Hand features resolve "finger imprints": Without hand features, the model mistakenly completes objects with concave "finger imprints" at contact points.

Highlights & Insights¶

Leveraging 2D mask completion as free supervision for 3D reconstruction: 2D mask completion is a relatively simple task that forces the network to understand interaction boundaries, which then benefits 3D via bi-directional attention.
Weighted cross-attention instead of concatenation: Using \(w_n\) prevents memory explosions for long sequences, a practical trick for feed-forward multi-view reconstruction.
Abandoning VGGT in occlusion: Replacing VGGT with DINOv2 features during the SLat stage because VGGT is unreliable when objects are heavily blocked.

Limitations & Future Work¶

The model relies entirely on synthetic data training.
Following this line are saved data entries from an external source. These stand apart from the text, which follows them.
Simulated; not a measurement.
{"formula": "Cu2Cr3HfS8", "space_group": "Pmna", "property": "vacancy", "of": {"defect": "Hf vacancy", "charge": 0}, "method": {"name": "r²SCAN supercell, relaxed in a fixed cell", "program": "dft", "known_error": "In 25 pure metals the vacancy's energy was 0.3 eV from the measured one on average and up to 1.1 eV off; no alloy or metallic compound was checked, and of magnetic compounds only two oxides, whose O vacancies were 0.3 and 0.9 eV too high."}, "notes": ["It is in a ferromagnetic supercell of 56 atoms that repeats every 10.0 Å.", "In the compound the chemical potential of Hf is at most its element's, and wherever it is lower, the vacancy costs less by as much.", "The values leave out spin–orbit coupling.", "The remaining notes are on the crystal's structure and ground state.", "Without a U, r²SCAN can turn an insulating sulfide or selenide with moments into a metal, as r²SCAN did GaV₄S₈ in our tests, though most such metals had no gap in HSE06 either.", "r²SCAN can give a metal moments that are too large, or that the real one lacks, and can choose the wrong order."], "structure": {"cell": {"a": 7.101, "b": 7.036, "c": 9.983}, "sites": [["Cu", "4h", 0, 0.2369, 0.3737], ["Cr", "2a", 0, 0, 0], ["Cr", "4g", 0.25, 0.748, 0.25], ["Hf", "2d", 0, 0.5, 0], ["S", "4h", 0, 0.0215, 0.7603], ["S", "4h", 0, 0.488, 0.747], ["S", "8i", 0.2429, 0.2387, 0.9916]], "relaxed_in": "r²SCAN", "starting_structure": "a guess, made by putting other elements into another crystal's structure, and relaxing or resizing it with learned potentials"}, "values": {"formation_energy_with_its_atom_put_in_its_element_eV": 7.56, "the_same_with_no_atom_moved_eV": 8.0, "element_as": "hcp Hf (space group P6_3/mmc)", "change_of_net_moment_muB": -4.0}, "ground_state": {"method": "r²SCAN", "program": "dft", "energy_above_hull_meV_per_atom": 0, "magnetic_order": "ferromagnetic"}, "notes_on_the_results": {"notes": ["Relaxing moves the nearest atoms: 6 S by 0.02 Å outwards on average.", "A learned potential (PET-OMat) gave DFT its first guess. It also pushed the atoms around this vacancy to look for other minima, and the lowest that it reached in that way led DFT to a higher form. Also relaxed: the same site from a pushed guess, 0.59 eV higher (its largest move is S's 0.73 Å and its shortest new contact is S–S at 2.12 Å). That comparison is only on the relaxation's coarser k-points.", "The remaining notes are on the crystal's structure and ground state.", "The ground state's Fermi level lies about 0.4 eV below a gap of about 0.3 eV, with 2 holes between them for every 28 atoms."]}, "run_times": {"this_property": ["The learned potential PET-OMat, relaxations of a supercell with a vacancy (55 atoms, 1 defect position): 38 s on 16 vCPUs (AMD EPYC).", "r²SCAN relaxation in a fixed cell, 3 runs (16 k-points, spin-polarised, 5 steps): from 54 s (56 atoms) to 2.6 min (55 atoms) on 16 vCPUs, summing to 5.5 min.", "r²SCAN single point, 4 runs (spin-polarised): from 14 s (28 atoms, 32 k-points) to 2.0 min (55 atoms, 128 k-points) on 16 vCPUs (AMD EPYC), summing to 3.8 min.", "Together these used 2.6 vCPU-hours.", "Its runs, timed or not, include those on the perfect crystal, but not any shared ones behind its element's energy."]}}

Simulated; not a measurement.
{"formula": "RbMnFe2Cl8", "space_group": "C2/m", "property": "magnetic ground state among collinear orders", "method": {"name": "r²SCAN+U+rVV10 (U = 1.7 eV on Mn and 2.5 eV on Fe)", "program": "dft", "known_error": "On oxides and halides with a U in our tests, it told rightly whether a magnet has a net moment or is an antiferromagnet in 158 of 184, missed measured ordered moments by 0.3 μB on average, and gave an order to 10 of 11 that really have none. Its competing phases and elements may have used any of our builds. Put on one zero, their energies agreed within 0.13 meV per atom in nine of ten, but about one magnetic run in fifty ended in another state."}, "notes": ["The moments are spins alone, and a site's is that within a sphere whose radius is about 0.4 of its atom's shortest bond.", "A label such as Cl1 counts that element's sites, in the structure's order."], "caution": "Some of these results are doubtful; see the notes after them.", "structure": {"cell": {"a": 10.175, "b": 7.08, "c": 9.142, "beta": 100.18}, "sites": [["Rb", "2a", 0, 0, 0], ["Mn", "2c", 0, 0, 0.5], ["Fe", "4i", 0.3957, 0, 0.7147], ["Cl", "4i", 0.2441, 0, 0.5004], ["Cl", "4i", 0.3191, 0, 0.9272], ["Cl", "8j", 0.0328, 0.2468, 0.7033]], "relaxed_in": "r²SCAN+U+rVV10 (U = 1.7 eV on Mn and 2.5 eV on Fe)", "starting_structure": "a calculated one from the Alexandria database"}, "values": {"magnetic_order": "ferrimagnetic", "kind_of_order_is_decided_in_this_method": false, "net_moment_μB_per_formula_unit": 4.0, "magnetisation_T": 0.14, "site_moments_μB": {"Mn": -4.41, "Fe": 3.69, "Cl1": 0.07, "Cl2": 0.1, "Cl3": 0.06}, "spin_polarisation_at_fermi_level_percent": -100, "whole_band_gap_of_the_insulating_spin_eV": 4.82, "list_of_orders": [{"order": "the ground state's order (spins opposed in all of the Fe–Mn pairs at 4.16 Å, all at 4.28 Å and none of the Fe–Fe pairs at 5.31 Å)", "energy_meV_per_magnetic_atom": -60}, {"order": "spins opposed in all of the Fe–Mn pairs at 4.16 Å, all at 4.28 Å and all of the Fe–Fe pairs at 5.31 Å", "energy_meV_per_magnetic_atom": -60}, {"order": "spins opposed in all of the Fe–Mn pairs at 4.16 Å, half at 4.28 Å and all of the Fe–Fe pairs at 5.31 Å", "energy_meV_per_magnetic_atom": -39}, {"order": "parallel spins", "energy_meV_per_magnetic_atom": 0}]}, "ground_state": {"method": "r²SCAN+U+rVV10", "program": "dft", "energy_above_hull_meV_per_atom": 73}, "notes_on_the_results": {"notes": ["By their coarse meshes of k-points, the list's energies can be several meV off.", "The polarisation is averaged over about 0.1 eV, and is negative since it favours the minority spin.", "The magnetic order is undecided, since the lowest states are too close to rank with confidence. One of them has opposed spins and no net moment, and the values are for another. Spins are opposed in all of the Fe–Mn pairs at 4.16 Å and in all at 4.27 Å.", "This is the lowest state found from 18 collinear starts. The list's distances and energies, per Mn or Fe atom, are from rougher runs with fewer k-points, on the structure relaxed from parallel spins. With the two compared states relaxed and with the full k-points, this state lies 65 meV per Mn or Fe atom below parallel spins. The list leaves out further states, from −39 up.", "The electrons with a U may settle in several states, and this is the lowest that a search found in this cell.", "The ground state's Fermi level lies about 0.2 eV above a gap of about 0.9 eV, with 1 electron between them for every 12 atoms, and about 0.2 eV below a gap of about 1.5 eV, with 1 hole between them for every 12 atoms. It is a half-metal, with its gap in the majority spin.", "The crystal comes out as a metal with its U, which suits insulators: a U favours moments, and an order of charges or orbitals that would open a gap can be missed."]}}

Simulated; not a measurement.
{"formula": "Fe2NiPt3", "space_group": "Cmmm", "property": "magnetic moments under pressure", "method": {"name": "r²SCAN, from cells of slightly less and more volume with the shape and atoms relaxed, at 0 K", "program": "dft", "known_error": "In our tests of r²SCAN on three strongly magnetic metals, the net moment's fall with pressure was within 12% of the measured one in two of them, but three times too small in YFe₂, and in 29 crystals whose d ln m/d ln V was 1 or more, another meta-GGA found no magnetic order in half, and typically differed by a factor of two in the rest."}, "notes": ["The values leave out spin–orbit coupling.", "The remaining notes are on the crystal's structure and ground state.", "r²SCAN puts the magnetic metals Cr, Fe and Co too low in energy beside many of their compounds, so one that has been made can seem unstable, most of all where that element is among its competing phases.", "r²SCAN can give a metal moments that are too large, or that the real one lacks, and can choose the wrong order."], "values": {"log_moment_slope_with_log_volume": 0.56, "hydrostatic_bulk_modulus_GPa": 220}, "structure": {"cell": {"a": 3.87, "b": 11.59, "c": 3.659}, "sites": [["Fe", "4i", 0, 0.3365, 0], ["Ni", "2a", 0, 0, 0], ["Pt", "2c", 0.5, 0, 0.5], ["Pt", "4j", 0, 0.1665, 0.5]], "relaxed_in": "r²SCAN", "starting_structure": "a calculated one from the Alexandria database"}, "ground_state": {"method": "r²SCAN", "program": "dft", "energy_above_hull_meV_per_atom": 8, "magnetic_order": "ferromagnetic"}, "notes_on_the_results": {"notes": ["With 2% less and more volume (steps of 0.02 in ln V), and the shape and atoms relaxed, in the same magnetic order, the pressure changes by +4.62 and −4.20 GPa, which is a bulk modulus of 220 GPa. Each 1% of volume changes a by 0.36%, b by 0.37% and c by 0.26%.", "The integral of the spin density's size, which is 1.60 μB per atom, changes by −1.17% when squeezed and by +1.05% when stretched, so d ln m/d ln V is 0.56. The net moment changes by −0.102 and +0.088 μB per formula unit."]}, "run_times": {"this_property": ["r²SCAN relaxation in a fixed cell, 8 runs (6 atoms, 1,080 k-points, spin-polarised): from 15 s (3 steps) to 27 s (4 steps) on 16 vCPUs (AMD EPYC), summing to 2.8 min."]}}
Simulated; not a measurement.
{"formula": "SmAuBi2", "space_group": "P4/nmm", "property": "electric field gradients and quadrupole couplings", "method": {"name": "r²SCAN+rVV10", "program": "our DFT code", "known_error": "In our tests on 74 crystals, 83 quadrupole couplings of various elements lay typically 10% from the measured ones, and within 25% four times in five, though small ones can be far off."}, "notes": ["The gradients are for atoms at rest. Vzz is the tensor's principal value of largest size. A coupling is the size of eQVzz/h, for the isotope's tabulated quadrupole moment Q (Stone, IAEA, INDC(NDS)-0833, 2021, and for Bi arXiv:2503.19488). A site's number counts its element's sites in the structure's order. The gradients are calculated with harder PAW data than usual, which can change the gradients at elements other than Bi by about a tenth.", "Spin–orbit coupling is left out, which can move the gradients at and beside Au and Bi. In our tests it moved some heavy elements' by next to nothing, and Bi's in Bi₂Se₃ by over half.", "In our tests on five metals of lanthanides with 4f in the core, each relaxed in both codes, our DFT code's and VASP's gradients at atoms other than the lanthanide and Pt differed by up to a quarter, and small ones and their asymmetries by more.", "Any hyperfine field from the 4f moments of Sm is left out.", "The remaining notes are on the crystal's structure and ground state.", "Sm is calculated as trivalent, with its 4f electrons held in the core, so their moment and levels are left out. Its PAW file is pslibrary's, regenerated with an added f projector that was set by agreement with VASP.", "The ground state's values with spin–orbit coupling are our DFT code's without it, plus the changes that VASP finds in r²SCAN, since our DFT code can't add it with our PAW files that hold 4f electrons in the core."], "caution": "Some of these results are doubtful; see the notes after them.", "structure": {"origin_choice": 2, "cell": {"a": 4.596, "c": 9.901}, "sites": [["Sm", "2c", 0.25, 0.25, 0.2354], ["Au", "2a", 0.75, 0.25, 0], ["Bi", "2b", 0.75, 0.25, 0.5], ["Bi", "2c", 0.25, 0.25, 0.8102]], "relaxed_in": "r²SCAN+rVV10", "starting_structure": "a calculated one from the Materials Project"}, "values": {"sites": {"Sm": {"Vzz_1e21_V_per_m2": null}, "Bi1": {"Vzz_1e21_V_per_m2": -60.0, "asymmetry": 0.0, "Vzz_axis": "along c", "isotope": "209Bi", "quadrupole_coupling_size_MHz": 612, "highest_NQR_line_MHz": 102}, "Bi2": {"Vzz_1e21_V_per_m2": 50.8, "asymmetry": 0.0, "Vzz_axis": "along c", "isotope": "209Bi", "quadrupole_coupling_size_MHz": 518, "highest_NQR_line_MHz": 86.4}}}, "ground_state": {"method": "r²SCAN+rVV10", "program": "our DFT code", "energy_above_hull_meV_per_atom": 54, "magnetic_order_without_4f_moments": "none"}, "notes_on_the_results": {"notes": ["In 10²¹ V/m², Vzz comes out as −2.35 (asymmetry 0.00) at Sm. That isn't given as a value, since the 4f electrons are frozen as a round shell, which leaves out their own gradient.", "By Löwdin's projections, Bi1's p orbital along the axis of Vzz holds 1.31 electrons, and the two across it 1.01 each on average; Bi2's p orbital along the axis of Vzz holds 1.09 electrons, and the two across it 1.23 each on average. These counts move charge from anions to cations, so they compare only between sites with like neighbours, and to about 0.03 electron. In our tests such counts followed large changes of a gradient, but not always those of about 10%.", "At Au, a coarser mesh of k-points may change the gradient by up to a quarter, or by 0.04 × 10²¹ V/m² where it is small."]}, "run_times": {"this_property": ["Our DFT code, r²SCAN+rVV10 single point with electric field gradients, 2 runs (8 atoms, 800 eV cutoff): 29 s (968 k-points) and 43 s (1,960 k-points) on 16 vCPUs (AMD EPYC).", "Our DFT code, r²SCAN+rVV10 single point (8 atoms, 432 k-points): 35 s on 4 vCPUs (AMD EPYC).", "Together these used 22 vCPU-minutes."]}}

While it generalizes well, it is unclear if synthetic grasp (GraspXL) distributions cover all real-world long-tail cases; ⚠️ complex bimanual interactions or deformable objects were not evaluated.
HOT3D evaluation used only 6 short segments (5–15 frames), which might limit statistical robustness.
Pose estimation depends on generated texture quality; if textures are poor, pose accuracy may suffer.

vs EasyHOI: EasyHOI is single-image and serial; the proposed method uses video and a joint 2D/3D feed-forward framework to avoid error accumulation.
vs MagicHOI: MagicHOI uses radiance field optimization (slow, 58 min); this method uses native 3D diffusion to ensure consistency in 1 minute.
vs ReconViaGen / TRELLIS: This work adapts single-image native 3D generation to video HOI occlusion by extending it to a dual-branch architecture and swapping features for better occlusion handling.

Rating¶

Novelty: ⭐⭐⭐⭐⭐ First feed-forward method for HOI video reconstruction; clever dual-branch design.
Experimental Thoroughness: ⭐⭐⭐⭐ Strong results and ablation, though HOT3D sample size is small.
Writing Quality: ⭐⭐⭐⭐ Clear motivation and mechanism descriptions.
Value: ⭐⭐⭐⭐⭐ 100× speedup and large-scale 400k dataset release are highly practical for embodied AI.